Moses the Prophet
Moses was a Jewish leader who was fully depended on by his people (the Jewish). He was believed to have been sent by God himself to deliver the Israelites from the bondage in Egypt. The Jewish are also known as Israelites, the lineage of Jacob, the son of Abraham whom God promised to relieve his people from the land of slavery (Jacobs, 2008). Moses based his teachings on the thirteen principles of faith in God as the creator and the father of all humanity. In his teachings, he made people believe in the existence of God who is one and unique. God is an incorporeal and eternal being with all the prayers directed to Him in heaven. He, made the Israelites believe that he was a man sent from God hence his words were Gods, and they were the truth.
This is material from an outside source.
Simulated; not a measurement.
{"formula": "CuPd3O8", "space_group": "C2/m", "property": "Bader charges", "method": {"name": "r²SCAN+rVV10, with Bader's analysis of the density", "program": "our DFT code", "known_error": "In our tests on over 100 crystals, our DFT code's and VASP's mean charges of an element differed by 0.01 e in the median, and by about 0.3 e at most, in perchlorates, where our DFT code's match a calculation with all the electrons."}, "notes": ["A Bader charge is not an oxidation state: in a salt it's usually smaller, and in an alloy it also counts how the atoms share the space.", "Our own script averages the atoms' charges, and gives any maximum of the density on a bond between two like atoms of a non-metal or metalloid to those atoms.", "The remaining notes are on the crystal's structure and ground state.", "r²SCAN binds monovalent Cu in oxides too weakly against divalent Cu and the metal, by about 0.1 eV for each Cu atom in our test against measurement. So it makes Cu₂O unstable against CuO and Cu, though the real one is stable.", "Without a U, the gap in r²SCAN+rVV10 of a compound with moments on an open d shell can be several times too narrow.", "r²SCAN+rVV10 can choose the wrong magnetic order, or give one to a crystal that really has none."], "structure": {"cell": {"a": 9.162, "b": 5.986, "c": 5.499, "beta": 118.03}, "sites": [["Cu", "2a", 0, 0, 0], ["Pd", "2b", 0, 0.5, 0], ["Pd", "4f", 0.25, 0.25, 0.5], ["O", "4i", 0.2534, 0, 0.2646], ["O", "4i", 0.2568, 0, 0.7455], ["O", "8j", 0.0091, 0.2369, 0.2352]], "relaxed_in": "r²SCAN+rVV10", "starting_structure": "a calculated one from the Alexandria database"}, "values": {"mean_charges_e": {"Cu": 1.45, "Pd": 1.51, "O": -0.75}, "mean_basin_volumes_Å3": {"Cu": 7.6, "Pd": 11.1, "O": 11.5}}, "ground_state": {"method": "r²SCAN+rVV10", "program": "our DFT code", "energy_above_hull_meV_per_atom": 122, "magnetic_order": "antiferromagnetic"}, "notes_on_the_results": {"notes": ["The remaining notes are on the crystal's structure and ground state.", "The crystal's relaxation began in space group R-3m with 12 atoms in the primitive cell, and didn't keep that symmetry.", "Against the structure on which the magnetic orders were first compared, the lowest one's relaxation shifts atoms by up to 0.12 Å."]}, "run_times": {"this_property": ["Our DFT code, r²SCAN+rVV10 single point with Bader charges (24 atoms, 384 k-points, spin-polarised): 98 s on 16 vCPUs (AMD EPYC)."]}}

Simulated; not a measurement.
{"formula": "Sc3MgAu4", "space_group": "R-3m", "property": "orbital make-up of the electronic states", "method": {"name": "r²SCAN, with Löwdin's projections of the states", "program": "our DFT code", "known_error": "In our tests on 61 crystals, our DFT code and VASP agreed within 0.05 eV on a centre and 1 point on a share nine times in ten, but another choice of orbitals often changes a share by 10 to 60% of itself, and typically moves a centre by 0.1 eV, or by 0.3 for an early metal's d and 0.7 for a metal's p."}, "notes": ["Our DFT code projects the states on free atoms' orbitals, made orthogonal by Löwdin's method, and our own script averages over energy, so counts and shares are approximate.", "A shell's centre is the mean energy of the middle 80% of its filled states, over all its element's atoms, and its marks are the means around their 10% and 90% points. Its count includes its share of the bonds, so a formally empty shell has one too.", "Energies are from the Fermi level, and states are counted down to −12 eV, or −17 for Sc 3d. A shell may have gaps between its marks, so its centre is a mean and needn't be a level. Weight in a distant band can pull a mark far out, and the centre too.", "Densities of states are of both spins, and are converged to about 5%, except beside narrow peaks and in dips. Those at the Fermi level are averaged over about 0.1 eV, so beside a steep edge they take in its tail.", "The rest of the states lies in shells that aren't named, such as most elements' outer s, or in no orbital, as between the atoms. Most metals' empty p shells aren't projected on, so their neighbours' counts and shares take in part of that weight.", "The d shell of Sc is wide enough to take in part of the neighbours' states, so its weight in the filled states and at the Fermi level can be too high.", "These states are calculated without spin–orbit coupling, which would split Au 5d."], "values": {"filled_shells": {"Sc 3d": {"electrons_per_atom": 1.9, "centre_eV": -2.52, "lower_mark_eV": -5.9, "upper_mark_eV": -0.3}, "Au 5d": {"electrons_per_atom": 9.6, "centre_eV": -5.19, "lower_mark_eV": -6.0, "upper_mark_eV": -4.1}}, "states_at_the_fermi_level_per_eV_per_atom": 0.48, "mean_states_per_eV_per_atom_in_ranges_from_the_fermi_level": {"−1.5 to 0 eV": 0.48, "−0.3 to 0 eV": 0.47, "0 to 0.3 eV": 0.57, "0 to 1.5 eV": 0.8}, "shares_at_the_fermi_level_percent": {"Sc 3d": 59, "Au 5d": 8, "the rest": 33}, "states_at_the_fermi_level_per_eV_per_atom_of_its_element": {"Sc 3d": 0.75, "Au 5d": 0.075}}, "structure": {"cell": {"a": 4.746, "c": 23.336}, "sites": [["Sc", "3a", 0, 0, 0], ["Sc", "6c", 0, 0, 0.2464], ["Mg", "3b", 0, 0, 0.5], ["Au", "6c", 0, 0, 0.1223], ["Au", "6c", 0, 0, 0.3704]], "relaxed_in": "r²SCAN", "starting_structure": "a calculated one from the Alexandria database"}, "ground_state": {"method": "r²SCAN", "program": "our DFT code", "energy_above_hull_meV_per_atom": 0, "magnetic_order": "none"}, "notes_on_the_results": {"notes": ["Within 1.5 eV of the Fermi level the density of states, per eV and atom and averaged over about 0.1 eV, is highest (1.12) at +1.30 eV. Within 1.5 eV of the Fermi level it is lowest (0.23) at the lower end of that range."]}, "run_times": {"this_property": ["Our DFT code, r²SCAN single point with density of states (8 atoms, 9×9×9 k-mesh, 16×16×16 k-mesh for the density of states): 25 s on 16 vCPUs (AMD EPYC)."]}}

According to the Jewish, Moses was the greatest prophet. His teachings are recorded in the first five books of the Old Testament know as Torah. Moses teachings made the Israelites believe in only one Torah in which God direct His people (Jacobs, 2008). God rewards the good deeds of the people and punishes the wrongdoers. The teaching of Moses was preparing the Israelites for the coming of the Messiah who would resurrect the dead and give the righteous eternal life. The eternal life of the Messiah is the salvation Moses preached to the people of Israel. Judaism has based its teaching on the relationship between God and humankind.
Apostle Paul's Teachings
Paul is believed by Christians to have been a persecutor of Christians before he was convicted to serve God. Paul was directed by God to minister to the Gentiles, non-Jewish the message of Christ. He starts his preaching after the death and resurrection of Jesus Christ (Grudem & Thoennes, 2008). He teaches the gospel of Messiah who was prophesied by Moses in the Old Testament to be the source of salvation to all humankind. Initially, the Jewish believed that salvation was for them alone. However, Paul comes with a controversial teaching that is not accepted by the then Jewish leaders. He preaches salvation for all who believed in the Messiah whom the Jewish leaders had rejected.
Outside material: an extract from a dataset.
aren't in the simulation.", "Ni(CH2CHCH2)2": {"fastest_at_400_°C": "Ni(CH2CHCH2)2 → Ni + CH2CHCH2CH2CHCH2", "doubts": ["Some of these results are doubtful; see the notes after them."], "log10 of a ceiling on the calculated channels' forward rate per second at 200, 300 and 400 °C": {"ωB97M-V": [-9.1, -4.5, -1.2], "PBE0-D3(BJ)": [-11.0, -6.0, -2.5], "r²SCAN-D4": [-18.6, -11.8, -7.0], "ωB97M(2)": [-25.7, -17.7, -12.1], "CCSD(T)": [-18.4, -12.1, -7.7]}, "notes_on_the_results": {"doubts": ["The fastest channel, Ni(CH2CHCH2)2 → Ni + CH2CHCH2CH2CHCH2, needs a change of spin, so its real rate may be lower by many powers of ten.", "ωB97M-V's energy of Ni(CH2CHCH2)2 → Ni + CH2CHCH2CH2CHCH2 is 84 kJ/mol below CCSD(T)'s 334 (both electronic), so the main value is unsure.", "The energy of Ni(CH2CHCH2)2 → Ni + CH2CHCH2CH2CHCH2 by ωB97M(2) lies 66 kJ/mol outside the other functionals' 250 to 357 (all electronic). Either side may be wrong."]}}, "SiH4": {"fastest_at_400_°C": "SiH4 → SiH2 + H2", "doubts": ["This molecule is one of the check's. At 837 °C and high pressure, ωB97M-V's rate for single molecules is 7.4 times too slow."], "log10 of the calculated channels' forward rate per second at 200, 300 and 400 °C": {"ωB97M-V": [-13.9, -9.4, -6.3], "PBE0-D3(BJ)": [-14.8, -10.2, -6.9], "r²SCAN-D4": [-15.2, -10.5, -7.2], "ωB97M(2)": [-14.9, -10.2, -7.0], "CCSD(T)": [-14.4, -9.8, -6.7]}}, "H2": {"fastest_at_400_°C": "H2 → 2 H", "log10 of a ceiling on the calculated channels' forward rate per second at 200, 300 and 400 °C": {"ωB97M-V": [-39.8, -31.6, -25.8], "PBE0-D3(BJ)": [-38.0, -30.1, -24.5], "r²SCAN-D4": [-39.4, -31.3, -25.6], "ωB97M(2)": [-39.8, -31.6, -25.8], "CCSD(T)": [-40.2, -31.9, -26.1]}}}}, "simulated_growth": {"about": "Simulated every 25 °C. Growth is the metal's atoms a nm² in the last cycle, and counts from 0.15. It's unlimited, as in chemical vapour deposition, if it's over 30 or if a dose of the precursor by itself still deposits over a quarter as much after 200 to 1,600 s of it, on the shared steps, which lack any traps that this cycle's add. That deposit may then still be changing, by tenfold or more. What one reactant deposits otherwise is named at about that share, and etching is a net loss of the metal. Such rates assume an endless supply of gas. Self-limited growth needn't be saturated, since the cycle may clear the residues that stop a reactant by itself: in one such cycle, a tenfold dose of Al(CH3)3 gave 2 to 7 times as much Al at 300 to 500 °C. A window is where growth is self-limited, the metal's share of the deposit is within 9 at.% of the film's, the precursor doesn't go on depositing with its residues, and no foreign solid is named. One is named only if it's favoured at the end of every dose (in unlimited growth, of the precursor's), among the elements and the incomplete set of compounds, nearly all binary, that were calculated. The face also has to hold over one atom a nm² of each of its foreign elements, even if only in whole ligands, so a solid may be favoured within a window too. Of several, the one that gains most for each of its atoms is named, though another may be more stable. That test can rest on a trace of adatoms, whose chemical potential is numerically unsure by 0.3 eV or more, and which may be far too few for that solid to grow. All four functionals put every checked deposition from a halide, a carbonyl or RuO4 too far uphill, by about half of its enthalpy's mean size, so a lack of growth, or etching, may be false even where they agree.", "doubt": "Any metal from the precursor by itself grows at this compound face's rates, though it would soon cover the face, so such growth may be false. As the precursor lands, a ligand already lets go of much of its hold on the metal, so its binding includes that, and its first barriers aren't those of the whole molecule. Whether a search finds such a form is partly chance, and can make similar precursors' binding differ by over 2 eV. The precursor's carbon has no sink in the model's main runs, so any that stays shuts the face, and limits the growth by assumption. A lack of deposition by the precursor alone, or a window's upper end, is therefore no sign that it's stable. In the other limit, if its carbon can also become graphite with no barrier, which may be too easy, the precursor alone first goes on depositing at 125 °C in rev-vdW-DF2. Only bare C atoms and chains become graphite, so any other fragments can jam the face, and delay that by over 100 K. Growth counts as self-limited at 200 °C in optB88-vdW, though it's unlimited at a lower temperature. Only thresholds tell the two apart, so it may still rise in step with the dose. In rev-vdW-DF2 at 175 to 300 °C a dose converts or removes nearly all of the main solid in the one layer within reach, so with a deeper reach it might go on. Near or below the simulated amounts of Si*, DFT's layers rebuild the face or react, so their saturation is unsure, and a real face may go on reacting.", "rev-vdW-DF2": {"outcomes": {"50 to 125 °C": "self-limited growth, off the film's composition", "150 °C": "unlimited growth, off the film's composition, with solid C favoured", "175 to 300 °C": "unlimited growth, off the film's composition, with solid C favoured; a dose converts or removes nearly all of the main solid within reach, so the amounts may depend on that assumed depth", "325 to 650 °C": "unlimited growth, off the film's composition, with solid C favoured"}, "°C": [100, 150, 200, 250, 300, 350, 400], "Ni in a cycle": [4.2, 10, 49, 110, 670, 8100, 95000], "Si in a cycle": [8.5, 20, 98, 220, 1300, 16000, 190000], "Ni from the precursor alone, with no sink for its carbon": [0, 2.6, 7.7, 41, 570, 180000, 170000], "Ni from the precursor alone, if its residues can form solids, and its carbon graphite, with no barrier": [0, 3.2, 10, 66, 860, 180000, 170000], "C left in broken ligands by its first dose": [8.7, 2.9, 4.2, 4.0, 5.0, 3.9, 7.3]}, "r²SCAN+rVV10": {"outcomes": {"50 to 150 °C": "self-limited growth, off the film's composition", "175 to 325 °C": "unlimited growth, off the film's composition, with solid C favoured; a dose converts or removes nearly all of the main solid within reach, so the amounts may depend on that assumed depth", "350 to 650 °C": "unlimited growth, off the film's composition, with solid C favoured"}, "°C": [100, 150, 200, 250, 300, 350, 400], "Ni in a cycle": [4.0, 7.5, 46, 120, 480, 3300, 24000], "Si in a cycle": [8.1, 15, 92, 240, 960, 6600, 47000], "Ni from the precursor alone, with no sink for its carbon": [0.0091, 0.49, 9.2, 35, 340, 3200, 24000], "Ni from the precursor alone, if its residues can form solids, and its carbon graphite, with no barrier": [0.0089, 5.0, 16, 84, 720, 6000, 170000], "C left in broken ligands by its first dose": [9.1, 9.2, 6.1, 5.6, 9.7, 8.5, 6.8]}, "optB88-vdW": {"outcomes": {"50 to 75 °C": "self-limited growth, off the film's composition, with solid SiC favoured", "100 to 125 °C": "self-limited growth, off the film's composition", "150 to 175 °C": "unlimited growth, off the film's composition, with solid C favoured", "200 °C": "self-limited growth, off the film's composition; a dose converts or removes nearly all of the main solid within reach, so the amounts may depend on that assumed depth", "225 to 300 °C": "unlimited growth, off the film's composition, with solid C favoured; a dose converts or removes nearly all of the main solid within reach, so the amounts may depend on that assumed depth", "325 to 650 °C": "unlimited growth, off the film's composition, with solid C favoured"}, "°C": [100, 150, 200, 250, 300, 350, 400], "Ni in a cycle": [4.5, 5.8, 17, 75, 1400, 24000, 170000], "Si in a cycle": [9.1, 12, 34, 150, 2800, 48000, 340000], "Ni from the precursor alone, with no sink for its carbon": [0.0054, 2.7, 1.1, 0.021, 1000, 180000, 170000], "Ni from the precursor alone, if its residues can form solids, and its carbon graphite, with no barrier": [0.0054, 2.6, 5.9, 84, 2100, 180000, 170000], "C left in broken ligands by its first dose": [8.5, 1.5, 2.4, 2.6, 6.6, 4.2, 6.0]}, "RPBE": {"outcomes": {"50 to 75 °C": "self-limited growth, off the film's composition", "100 to 400 °C": "unlimited growth, off the film's composition, with solid C favoured", "425 to 600 °C": "unlimited growth, off the film's composition", "625 to 650 °C": "unlimited growth, off the film's composition, with solid C favoured"}, "°C": [100, 150, 200, 250, 300, 350, 400], "Ni in a cycle": [2.8, 3.8, 4.5, 18, 71000, 150000, 150000], "Si in a cycle": [5.7, 7.6, 9.1, 36, 87000, 160000, 170000], "Ni from the precursor alone, with no sink for its carbon": [8.0, 230, 4000, 35000, 130000, 170000, 170000], "Ni from the precursor alone, if its residues can form solids, and its carbon graphite, with no barrier": [8.0, 230, 4000, 35000, 130000, 180000, 170000], "C left in broken ligands by its first dose": [6.2, 0.072, 0.0095, 0.04, 0.19, 0.79, 0.3]}, "rev-vdW-DF2, if every adsorbate crowds every other": {"50 to 325 °C": "no growth of Ni2Si", "350 to 650 °C": "unlimited growth, off the film's composition, with solid C favoured"}}, "one_simulated_cycle": {"about": "Cycle 3 of rev-vdW-DF2's simulation at 100 °C, on each nm². Only the largest amounts are given.", "doses": [{"dose": "Ni(CH2CHCH2)2", "gases_given_off_less_taken_up": {"Ni(CH2CHCH2)2(g)": -4.2, "CH3CHCH2(g)": 3.5, "CH2CCH2(g)": 0.46}, "left_after_its_purge": {"Si*": 11, "CH2CHCH*": 3.0, "CH2CHCH2*": 0.81, "SiCH2CHCH2*": 0.73}, "change_in_solids": {"NiSi(s)": 4.5, "NiSi2(s)": -0.3}}, {"dose": "SiH4", "gases_given_off_less_taken_up": {"H2(g)": 15, "SiH4(g)": -8.5, "CH3CHCH2(g)": 1.8}, "left_after_its_purge": {"Si*": 15, "CH2CHCH2*": 2.7}, "change_in_solids": {"NiSi2(s)": 4.5, "NiSi(s)": -4.5}}, {"dose": "H2", "gases_given_off_less_taken_up": {"H2(g)": -3.1, "CH3CH2CH3(g)": 1.6, "CH3CHCH2(g)": 1.1, "C2H6(g)": 0.035, "C2H4(g)": 0.009}, "left_after_its_purge": {"Si*": 15}, "change_in_solids": {}}]}, "simulated_window_up_to_400_°C": {"rev-vdW-DF2": "none", "r²SCAN+rVV10": "none", "optB88-vdW": "none", "RPBE": "none", "agreement": "No functional has one.", "rev-vdW-DF2, if every adsorbate crowds every other": "none", "self-limited growth, without the window's other conditions": {"rev-vdW-DF2": "50 to 125 °C", "r²SCAN+rVV10": "50 to 150 °C", "optB88-vdW": "50 to 125 and 200 °C", "RPBE": "50 to 75 °C"}}}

Similarly, Paul unlike the other twelve disciples, wrote many letters that are recorded in the New Testament books. He preached specifically to the Gentiles who had not known anything about the coming Messiah until he was persecuted by the Jewish. About half of the New Testament writings are made by Paul basing his teaching in the second coming of Jesus Christ (Grudem & Thoennes, 2008). Paul refers to most of his teachings from the Old Testament trying to confirm for the Gentiles the promises God promised them through Moses. His salvation message dwells on the belief in Messiah and not the observation of the law as the Jewish believed. He recognizes Messiah as the greatest prophet of God. The message is true since they are based on evidence of faith. Jesus came to the world, and everyone saw him and witnessed his teachings.
Muhammad the Prophet
On the other hand, Muhammad is belied by the Muslims as the last messenger sent to them by God to guide them in the world. According to Muhammads teachings, Quran is the primary religious text that everyone should believe in. The fundamental belief of Muhammads teachings is the belief in him as the only true messenger from God and not Jesus Christ (Fadel, 2010). He believed in one God who had power over all creatures both on earth and in heaven. Muslims believe in salvation by God through his messenger, Muhammad the prophet. Even though the Muslims believe that Muhammad was the restoration of the lost, he contradicts the teaching when he sketched out a constitution for the Medina and specific communities (Fadel, 2010).
Finally, Muhammad's teachings are only limited to the Muslims unlike the gospel of Paul that is preached for all (Fadel, 2010). His teaching is only confined to the Arab countries where he lived. He also claimed to have been sent from God yet teach contrary to the original message of God. He believed that Jesus existed but does not recognize him as a Messiah but just refer to him as Isa.
Fadel, M. (2010). 'No Salvation Outside Islam': Muslim Modernists, Democratic Politics, and Islamic Theological Exclusivism. Available at SSRN 1712972.
Grudem, W. A., & Thoennes, K. E. (2008). Systematic theology. Inter-Varsity.
Jacobs, L. (2008). Principles of the Jewish faith: an analytical study. Wipf and Stock Publishers.